Trusts are delicate and often complex legal instruments and any flaws in the wording of documents relating to them can have grave tax and other consequences. As a High Court case showed, however, inadvertent drafting errors can be corrected.

The case concerned two trusts of which a widow and her son, her only child, were trustees and beneficiaries. They contained assets worth over £700,000, including a half share in the widow’s home. By deeds of appointment, the son was granted life interests in both trust funds. The effect was that the funds were held on trust for him during his lifetime, with anything left over on his death passing to his children.

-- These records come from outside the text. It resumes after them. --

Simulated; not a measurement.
{"formula": "Cs2CuNbSe4", "space_group": "Fddd", "property": "electric field gradients and quadrupole couplings", "method": {"name": "r²SCAN+rVV10", "program": "dft", "known_error": "In our tests on 74 crystals, 83 quadrupole couplings of various elements lay typically 10% from the measured ones, and within 25% four times in five, though small ones can be far off."}, "notes": ["The gradients are for atoms at rest. Vzz is the tensor's principal value of largest size. A coupling is the size of eQVzz/h, for the isotope's tabulated quadrupole moment Q (Stone, IAEA, INDC(NDS)-0833, 2021).", "The remaining notes are on the crystal's structure and ground state.", "r²SCAN+rVV10 puts Cu's and Ag's filled d levels too high, so such a compound's gap is typically 0.6 to 1.1 eV too narrow, and can close."], "values": {"sites": {"Cs": {"Vzz_1e21_V_per_m2": -2.01, "asymmetry": 0.56, "isotope": "133Cs", "quadrupole_coupling_size_MHz": 0.166, "highest_NQR_line_MHz": 0.034}, "Cu": {"Vzz_1e21_V_per_m2": -1.2, "asymmetry": 0.42, "Vzz_axis": "along a", "isotope": "63Cu", "quadrupole_coupling_size_MHz": 6.37, "highest_NQR_line_MHz": 3.27}, "Nb": {"Vzz_1e21_V_per_m2": -3.75, "asymmetry": 0.37, "isotope": "93Nb", "quadrupole_coupling_size_MHz": 29.0, "highest_NQR_line_MHz": 4.78}, "Se": {"Vzz_1e21_V_per_m2": 8.25, "asymmetry": 0.42}}}, "structure": {"origin_choice": 2, "cell": {"a": 5.773, "b": 14.454, "c": 25.259}, "sites": [["Cs", "16g", 0.125, 0.125, 0.4461], ["Cu", "8a", 0.125, 0.125, 0.125], ["Nb", "8b", 0.125, 0.125, 0.625], ["Se", "32h", 0.1219, 0.2796, 0.9295]], "relaxed_in": "r²SCAN+rVV10", "starting_structure": "a measured one from the Crystallography Open Database"}, "ground_state": {"method": "r²SCAN+rVV10", "program": "dft", "energy_above_hull_meV_per_atom": 0, "magnetic_order": "none"}, "notes_on_the_results": {"notes": ["By Löwdin's projections, Cu's d orbitals hold 9.73 electrons, and dxy + dx²−y² − (dxz + dyz)/2 − dz² is +0.03, with z along the axis of Vzz. These counts move charge from anions to cations, so they compare only between sites with like neighbours, and to about 0.03 electron. A positive imbalance makes Vzz more positive, but uneven p orbitals, which aren't counted, often outweigh it."]}, "run_times": {"this_property": ["r²SCAN+rVV10 single point with electric field gradients (16 atoms, 80 k-points): 17 s on 16 vCPUs (AMD EPYC).", "r²SCAN+rVV10 single point (16 atoms, 80 k-points): 22 s on 16 vCPUs (AMD EPYC).", "Together these used 10 vCPU-minutes."]}}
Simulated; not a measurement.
{"formula": "Mg2GaO2(BO3)", "space_group": "Pbam", "property": "electric field gradients and quadrupole couplings", "method": {"name": "r²SCAN", "program": "dft", "known_error": "In our tests on 74 crystals, 83 quadrupole couplings of various elements lay typically 10% from the measured ones, and within 25% four times in five, though small ones can be far off."}, "notes": ["The gradients are for atoms at rest. Vzz is the tensor's principal value of largest size. A coupling is the size of eQVzz/h, for the isotope's tabulated quadrupole moment Q (Stone, IAEA, INDC(NDS)-0833, 2021). A site's number counts its element's sites in the structure's order.", "The remaining notes are on the crystal's structure and ground state.", "The gap in r²SCAN is typically 20 to 30% too narrow, by our tests."], "caution": "Some of these results are doubtful; see the notes after them.", "structure": {"cell": {"a": 9.226, "b": 12.252, "c": 2.969}, "sites": [["Mg", "2a", 0, 0, 0], ["Mg", "2d", 0, 0.5, 0.5], ["Mg", "4g", 0.0012, 0.2812, 0], ["Ga", "4h", 0.2392, 0.1159, 0.5], ["B", "4h", 0.2278, 0.8601, 0.5], ["O", "4g", 0.1104, 0.1431, 0], ["O", "4g", 0.1199, 0.577, 0], ["O", "4h", 0.1238, 0.358, 0.5], ["O", "4h", 0.1502, 0.9568, 0.5], ["O", "4h", 0.1515, 0.7622, 0.5]], "relaxed_in": "r²SCAN", "starting_structure": "a guess, made by putting other elements into another crystal's structure, and relaxing or resizing it with learned potentials"}, "values": {"sites": {"Mg1": {"Vzz_1e21_V_per_m2": -1.69, "asymmetry": 0.18, "isotope": "25Mg", "quadrupole_coupling_size_MHz": 8.14, "highest_NQR_line_MHz": 2.43}, "Mg2": {"Vzz_1e21_V_per_m2": 0.6, "asymmetry": 0.14, "isotope": "25Mg", "quadrupole_coupling_size_MHz": 2.91, "highest_NQR_line_MHz": 0.87}, "Mg3": {"Vzz_1e21_V_per_m2": -1.95, "asymmetry": 0.18, "isotope": "25Mg", "quadrupole_coupling_size_MHz": 9.4, "highest_NQR_line_MHz": 2.8}, "Ga": {"Vzz_1e21_V_per_m2": 6.76, "asymmetry": 0.66, "Vzz_axis": "towards a neighbouring O", "isotope": "69Ga", "quadrupole_coupling_size_MHz": 28.0, "highest_NQR_line_MHz": 15.0}, "B": {"Vzz_1e21_V_per_m2": 2.74, "asymmetry": 0.11, "isotope": "11B", "quadrupole_coupling_size_MHz": 2.69, "highest_NQR_line_MHz": 1.35}, "O1": {"Vzz_1e21_V_per_m2": 4.92, "asymmetry": 0.82, "isotope": "17O", "quadrupole_coupling_size_MHz": 3.05, "highest_NQR_line_MHz": 0.83}, "O2": {"Vzz_1e21_V_per_m2": 5.71, "asymmetry": 0.95, "isotope": "17O", "quadrupole_coupling_size_MHz": 3.54, "highest_NQR_line_MHz": 0.943}, "O3": {"Vzz_1e21_V_per_m2": 6.3, "asymmetry": 0.84, "isotope": "17O", "quadrupole_coupling_size_MHz": 3.9, "highest_NQR_line_MHz": 1.06}, "O4": {"Vzz_1e21_V_per_m2": 6.37, "asymmetry": 0.31, "isotope": "17O", "quadrupole_coupling_size_MHz": 3.95, "highest_NQR_line_MHz": 1.16}, "O5": {"Vzz_1e21_V_per_m2": 5.85, "asymmetry": 0.15, "isotope": "17O", "quadrupole_coupling_size_MHz": 3.62, "highest_NQR_line_MHz": 1.08}}}, "ground_state": {"method": "r²SCAN", "program": "dft", "energy_above_hull_meV_per_atom": 0, "magnetic_order": "none"}, "notes_on_the_results": {"notes": ["By Löwdin's projections, Ga's p orbital along the axis of Vzz holds 0.43 electrons, and the two across it 0.46 each on average. These counts move charge from anions to cations, so they compare only between sites with like neighbours, and to about 0.03 electron. In our tests an imbalance of under 0.2 electron followed the gradient poorly.", "Where the asymmetry is near 1, Vzz's sign and axis say little."]}, "run_times": {"this_property": ["r²SCAN single point with electric field gradients (36 atoms, 108 k-points): 9 s on 16 vCPUs (AMD EPYC).", "r²SCAN single point (36 atoms, 108 k-points): 19 s on 16 vCPUs (AMD EPYC).", "Together these used 7.5 vCPU-minutes."]}}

method was 0.23 eV off on average, or 19% of the gap (89% at worst), where guessing mid-gap is 24% off. Any that it didn't find in the gap (7) count as at its edge. That missed our pass mark, since it often mistook the change from one guest to another. It gave no value for 3 more. As it's run here, 27 levels of 3d metals were 0.44 eV from measured ones on average, or 51% of their mean depth. We count that as a miss. Any that it didn't find in the gap (7) count as at its edge. It gave no value for 3 more, which may be the harder ones. The tests of the method as it's run here weren't blind: the calculation, and our rules for which values count, were refined after results on those cases had been seen, though nothing was fitted to them."}, "values": {"host_band_gap_eV": 6.47, "stable_charges": null, "transition_levels": [{"charges": "+3/+1", "above_valence_band_eV": null, "below_conduction_band_eV": null}, {"charges": "+1/0", "above_valence_band_eV": null, "below_conduction_band_eV": null}, {"charges": "0/-1", "above_valence_band_eV": null, "below_conduction_band_eV": null}, {"charges": "-1/-2", "above_valence_band_eV": null, "below_conduction_band_eV": null}, {"charges": "-2/-3", "above_valence_band_eV": null, "below_conduction_band_eV": null}]}}}, "agreement": "This defect has settled charges or levels only in r²SCAN, so no other functional confirms them. At a charge of +3 their spins differ, with a net moment of 0 μB in r²SCAN, 2 μB in HSE06 and 2 μB in DD-RSH-CAM. At a charge of +1 their spins differ, with a net moment of 4 μB in r²SCAN, 2 μB in HSE06 and 2 μB in DD-RSH-CAM. At a charge of −3 their spins differ, with a net moment of 2 μB in r²SCAN, 4 μB in HSE06 and 4 μB in DD-RSH-CAM.", "formation_energy_from_the_elements_in_mid_gap": {"about": "The guest comes from its element at 0 K, and any atom that it replaces returns to its own, so no compound limits their chemical potentials. The Fermi level is in the middle of HSE06's gap, and each method has its own lowest charge there. The elements have r²SCAN's structures and magnetic orders in each method, but for weak moments and moves worth under 0.05 eV, and any change that r²SCAN found in a larger supercell is added in each. Unless it's noted otherwise, the r²SCAN and rev-vdW-DF2 values are VASP's, shifted by our DFT code's difference from it on single points in r²SCAN. The HSE06 value comes from the same code and supercells as its levels, with no dispersion forces. The rev-vdW-DF2 value comes from single points in VASP on r²SCAN's structures and spins, at each charge within 0.5 eV of the lowest in r²SCAN. HSE06's and rev-vdW-DF2's formation energies haven't been checked against measurements.", "r²SCAN": {"program": "VASP, shifted towards our DFT code", "charge": -1, "energy_eV": 5.89}, "HSE06": {"no_value": "It isn't settled in this method."}, "rev-vdW-DF2": {"program": "VASP, shifted towards our DFT code", "charge": -1, "energy_eV": 6.1}, "agreement": {"on_the_sign": "they agree", "spread_eV": 0.21, "spread_as_percent_of_the_mean_size": 4}}, "explaining_quantities": {"about": "These are for the first supercell, and the charges that came out stable, except those whose energy is only an estimate. Each functional relaxes from the last one's structure, and stops once it's predicted to gain under 8 meV more, so distances may be a few hundredths of an Å off its own minimum, or still the last one's. One k-point can split bonds that should be equal, by as much as 6% for a soft centre in a narrow gap, and so a splitting of that size doesn't show a real distortion. A guest's move off its site may be false too. Of 364 states in cubic crystals that ended on their sites in r²SCAN in two other supercells, one with four k-points, 33 lie over 0.1 Å off in a cell like this one, and three by 0.3 to 0.9 Å. Orbitals are Kohn–Sham ones at the supercell's one k-point, which misses the band edges, and count from that functional's own valence-band top with no correction for the cell's charge, so they aren't transition levels. The nearest atoms needn't all be bonded.", "host_band_edges_on_r²SCAN's_structure_with_the_mean_potentials_aligned": {"r²SCAN": {"valence_band_top_eV": 0.0, "conduction_band_bottom_eV": 4.39}, "HSE06": {"valence_band_top_eV": -0.73, "conduction_band_bottom_eV": 4.77}}, "host_static_permittivity_in_r²SCAN_principal_values": [21.9, 27.6, 28.1], "r²SCAN": {"moments_and_shares": "within VASP's atomic spheres", "nearest_atoms_of_the_replaced_atom_Å": {"O": [2.04, 2.13, 2.14, 2.16, 2.16, 2.26, 2.26]}, "by_charge": {"+3": {"is_settled": false, "nearest_atoms_Å": {"O": [1.63, 1.77, 1.78, 1.78, 1.91, 2.15, 2.98]}, "guest_off_its_site_Å": 0.27, "largest_move_of_a_host_atom_Å": 0.59, "the_cell's_moment_μB": 0, "highest_filled_orbital": {"eV": -0.07, "percent_on_the_guest": 0}, "lowest_empty_orbital": {"eV": 0.22, "percent_on_the_guest": 55}}, "+1": {"is_settled": false, "nearest_atoms_Å": {"O": [1.88, 1.92, 1.92, 1.95, 1.95, 2.01, 2.91]}, "guest_off_its_site_Å": 0.38, "largest_move_of_a_host_atom_Å": 0.37, "the_cell's_moment_μB": 4, "moment_on_the_guest_μB": 2.85, "highest_filled_orbital": {"eV": -0.07, "percent_on_the_guest": 2}, "lowest_empty_orbital": {"eV": 0.8, "percent_on_the_guest": 3}}, "0": {"no_atom_moved_in_this_functional": true, "nearest_atoms_Å": {"O": [1.88, 1.9, 1.9, 2.02, 2.05, 2.05, 2.93]}, "guest_off_its_site_Å": 0.33, "largest_move_of_a_host_atom_Å": 0.35, "the_cell's_moment_μB": 3, "moment_on_the_guest_μB": 2.91, "highest_filled_orbital": {"eV": 0.04, "percent_on_the_guest": 18}, "lowest_empty_orbital": {"eV": 2.21, "percent_on_the_guest": 60}}, "-1": {"no_atom_moved_in_this_functional": true, "nearest_atoms_Å": {"O": [1.91, 1.96, 2.04, 2.08, 2.14, 2.46, 2.74]}, "guest_off_its_site_Å": 0.26, "largest_move_of_a_host_atom_Å": 0.25, "the_cell's_moment_μB": 4, "moment_on_the_guest_μB": 3.75, "highest_filled_orbital": {"eV": 1.05, "percent_on_the_guest": 56}, "lowest_empty_orbital": {"eV": 2.47, "percent_on_the_guest": 62}}, "-2": {"no_atom_moved_in_this_functional": true, "nearest_atoms_Å": {"O": [2.05, 2.16, 2.19, 2.2, 2.34, 2.35, 2.5]}, "guest_off_its_site_Å": 0.12, "largest_move_of_a_host_atom_Å": 0.16, "the_cell's_moment_μB": 5, "moment_on_the_guest_μB": 4.52, "highest_filled_orbital": {"eV": 2.1, "percent_on_the_guest": 71}, "lowest_empty_orbital": {"eV": 4.45, "percent_on_the_guest": 0}}}}, "HSE06": {"moments_and_shares": "Hirshfeld's and Voronoi's, in our DFT code", "nearest_atoms_of_the_replaced_atom_Å": {"O": [2.04, 2.13, 2.13, 2.15, 2.16, 2.26, 2.29]}, "by_charge": {"+3": {"is_settled": false, "nearest_atoms_Å": {"O": [1.86, 1.89, 1.9, 1.91, 1.92, 1.93, 2.89]}, "guest_off_its_site_Å": 0.39, "largest_move_of_a_host_atom_Å": 0.47, "the_cell's_moment_μB": 2, "moment_on_the_guest_μB": 2.85, "highest_filled_orbital": {"eV": -0.12, "percent_on_the_guest": 0}, "lowest_empty_orbital": {"eV": 1.51, "percent_on_the_guest": 3}}, "+1": {"is_settled": false, "nearest_atoms_Å": {"O": [1.88, 1.89, 1.92, 1.92, 1.95, 1.96, 2.96]}, "guest_off_its_site_Å": 0.4, "largest_move_of_a_host_atom_Å": 0.42, "the_cell's_moment_μB": 2, "moment_on_the_guest_μB": 2.89, "highest_filled_orbital": {"eV": -0.07, "percent_on_the_guest": 0}, "lowest_empty_orbital": {"eV": 2.21, "percent_on_the_guest": 4}}, "0": {"is_settled": false, "nearest_atoms_Å": {"O": [1.86, 1.9, 1.9, 2.01, 2.04, 2.04, 2.96]}, "guest_off_its_site_Å": 0.32, "largest_move_of_a_host_atom_Å": 0.36, "the_cell's_moment_μB": 3, "moment_on_the_guest_μB": 2.95, "highest_filled_orbital": {"eV": -0.02, "percent_on_the_guest": 4}, "lowest_empty_orbital": {"eV": 3.43, "percent_on_the_guest": 51}}, "-1": {"is_settled": false, "nearest_atoms_Å": {"O": [1.92, 1.96, 2.04, 2.07, 2.13, 2.46, 2.76]}, "guest_off_its_site_Å": 0.25, "largest_move_of_a_host_atom_Å": 0.24, "the_cell's_moment_μB": 4, "moment_on_the_guest_μB": 3.75, "highest_filled_orbital": {"eV": 0.52, "percent_on_the_guest": 32}, "lowest_empty_orbital": {"eV": 3.74, "percent_on_the_guest": 56}}, "-2": {"is_settled": false, "nearest_atoms_Å": {"O": [2.09, 2.18, 2.21, 2.23, 2.34, 2.35, 2.53]}, "guest_off_its_site_Å": 0.11, "largest_move_of_a_host_atom_Å": 0.17, "the_cell's_moment_μB": 5, "moment_on_the_guest_μB": 4.57, "highest_filled_orbital": {"eV": 1.46, "percent_on_the_guest": 54}, "lowest_empty_orbital": {"eV": 5.6, "percent_on_the_guest": 0}}}}, "DD-RSH-CAM": {"moments_and_shares": "Hirshfeld's and Voronoi's, in our DFT code", "nearest_atoms_of_the_replaced_atom_Å": {"O": [2.04, 2.12, 2.12, 2.13, 2.17, 2.26, 2.32]}, "by_charge": {"+3": {"is_settled": false, "nearest_atoms_Å": {"O": [1.84, 1.86, 1.87, 1.88, 1.94, 1.94, 3.06]}, "guest_off_its_site_Å": 0.52, "largest_move_of_a_host_atom_Å": 0.45, "the_cell's_moment_μB": 2, "moment_on_the_guest_μB": 3.03, "highest_filled_orbital": {"eV": -0.08, "percent_on_the_guest": 0}, "lowest_empty_orbital": {"eV": 3.21, "percent_on_the_guest": 2}}, "+1": {"is_settled": false, "nearest_atoms_Å": {"O": [1.87, 1.87, 1.91, 1.94, 1.95, 1.98, 3.0]}, "guest_off_its_site_Å": 0.43, "largest_move_of_a_host_atom_Å": 0.39, "the_cell's_moment_μB": 2, "moment_on_the_guest_μB": 3.13, "highest_filled_orbital": {"eV": -0.07, "percent_on_the_guest": 0}, "lowest_empty_orbital": {"eV": 3.84, "percent_on_the_guest": 7}}, "0": {"is_settled": false, "nearest_atoms_Å": {"O": [1.86, 1.9, 1.91, 2.0, 2.02, 2.03, 3.01]}, "guest_off_its_site_Å": 0.32, "largest_move_of_a_host_atom_Å": 0.38, "the_cell's_moment_μB": 3, "moment_on_the_guest_μB": 3.21, "highest_filled_orbital": {"eV": -0.05, "percent_on_the_guest": 1}, "lowest_empty_orbital": {"eV": 4.2, "percent_on_the_guest": 48}}, "-1": {"is_settled": false, "nearest_atoms_Å": {"O": [1.93, 1.97, 2.04, 2.07, 2.12, 2.42, 2.81]}, "guest_off_its_site_Å": 0.24, "largest_move_of_a_host_atom_Å": 0.26, "the_cell's_moment_μB": 4, "moment_on_the_guest_μB": 3.84, "highest_filled_orbital": {"eV": 0.16, "percent_on_the_guest": 14}, "lowest_empty_orbital": {"eV": 4.86, "percent_on_the_guest": 57}}, "-2": {"is_settled": false, "nearest_atoms_Å": {"O": [2.1, 2.18, 2.19, 2.25, 2.31, 2.34, 2.56]}, "guest_off_its_site_Å": 0.1, "largest_move_of_a_host_atom_Å": 0.17, "the_cell's_moment_μB": 5, "moment_on_the_guest_μB": 4.64, "highest_filled_orbital": {"eV": 0.78, "percent_on_the_guest": 37}, "lowest_empty_orbital": {"eV": 6.55, "percent_on_the_guest": 0}}, "-3": {"is_settled": false, "nearest_atoms_Å": {"O": [2.12, 2.17, 2.2, 2.2, 2.35, 2.43, 2.54]}, "guest_off_its_site_Å": 0.11, "largest_move_of_a_host_atom_Å": 0.28, "the_cell's_moment_μB": 4, "moment_on_the_guest_μB": 4.62, "highest_filled_orbital": {"eV": 5.11, "percent_on_the_guest": 1}, "lowest_empty_orbital": {"eV": 6.56, "percent_on_the_guest": 0}}}}}, "structure": {"host": {"relaxed_in": "r²SCAN", "relaxed_by": "our DFT code", "cell": {"a": 5.286, "b": 5.072, "c": 5.097}, "sites": [["Zr", "4a", 0.0306, 0.2335, 0], ["O", "4a", 0.1342, 0.4323, 0.3583], ["O", "4a", 0.2294, 0.9637, 0.7512]], "starting_structure": "a calculated one from the Materials Project"}, "defect_in_r²SCAN": {"supercell_vectors_Å": [[10.572, 0.0, 0.0], [5.286, -10.144, 0.0], [5.286, 0.0, -10.195]], "the_16_nearest_atoms_from_the_guest_by_charge_Å": {"+3, not settled": [["O", -0.98, 1.06, -0.76], ["O", 0.36, 0.92, 1.47], ["O", 0.49, -1.2, -1.22], ["O", -1.24, -1.0, 0.8], ["O", 1.58, 0.82, -0.69], ["O", 1.17, -1.39, 1.14], ["O", -2.12, -1.35, -1.6], ["O", -2.23, 1.6, 1.64], ["Zr", 2.21, -0.09, 2.42], ["Zr", 2.1, -0.05, -2.67], ["Zr", -0.47, -2.43, 2.35], ["O", 0.33, 0.93, -3.36], ["Zr", 2.48, -2.53, -0.06], ["Zr", 2.45, 2.66, -0.12], ["Zr", -0.64, -2.44, -2.67], ["Zr", -0.54, 2.7, 2.45]], "+1, not settled": [["O", 0.26, 1.02, 1.56], ["O", 1.04, -1.26, 1.01], ["O", 1.38, 1.03, -0.85], ["O", -1.0, 1.39, -0.92], ["O", -1.49, -0.92, 0.87], ["O", 0.64, -1.25, -1.45], ["O", -2.06, -1.17, -1.68], ["Zr", 2.11, 0.05, 2.33], ["Zr", -0.58, -2.32, 2.25], ["O", -2.36, 1.76, 1.59], ["Zr", 2.37, -2.37, -0.26], ["Zr", 2.0, 0.0, -2.8], ["Zr", -0.59, 2.76, 2.33], ["Zr", -0.63, -2.32, -2.77], ["Zr", 2.39, 2.79, -0.23], ["O", -1.16, -3.39, -0.99]], "0": [["O", 0.3, 0.92, 1.61], ["O", -1.03, 1.37, -0.82], ["O", 1.51, 0.85, -0.79], ["O", 1.04, -1.38, 1.05], ["O", -1.5, -1.03, 0.94], ["O", 0.64, -1.35, -1.41],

The fact that the son was unmarried and had no offspring gave cause for concern in that, if he died before his mother without leaving a widow or children, the trust funds would revert to his mother. If that happened, Inheritance Tax (IHT) would be payable on the funds when the son died and again when the mother died.

In order to avoid that risk, further deeds of appointment were drafted with a view to adding default beneficiaries of the trusts, including the son’s five cousins. Due to a drafting error, however, the deeds had the inadvertent effect of terminating the son’s existing life interests in possession and appointing new ones in their place.

The tax consequences of the error were extremely serious: amongst other things, it gave rise to an immediate potential charge to IHT of more than £80,000, with further IHT liabilities arising every 10 years. The son would also be treated as having made a gift with reservation of the underlying property in the funds so that, for so long as he remained interested in them, they would fall into his estate for IHT purposes in the event of his death. In those circumstances, the son launched proceedings with a view to putting right the error.

Ruling on the matter, the Court noted that the mother and the cousins all supported the son’s claim on the basis that the funds would otherwise be severely depleted by tax liabilities. HM Revenue and Customs alone would be prejudiced by the grant of the relief sought but had chosen to play no active part in the proceedings.

The Court found that the drafting of the deeds of appointment was clearly flawed. The termination and reappointing of the son’s life interests had a legal effect that was neither intended, wanted nor needed. The intention had not been to affect the son’s interests in any way but merely to appoint default beneficiaries. The Court made an order rectifying the deeds in order to give effect to that intention.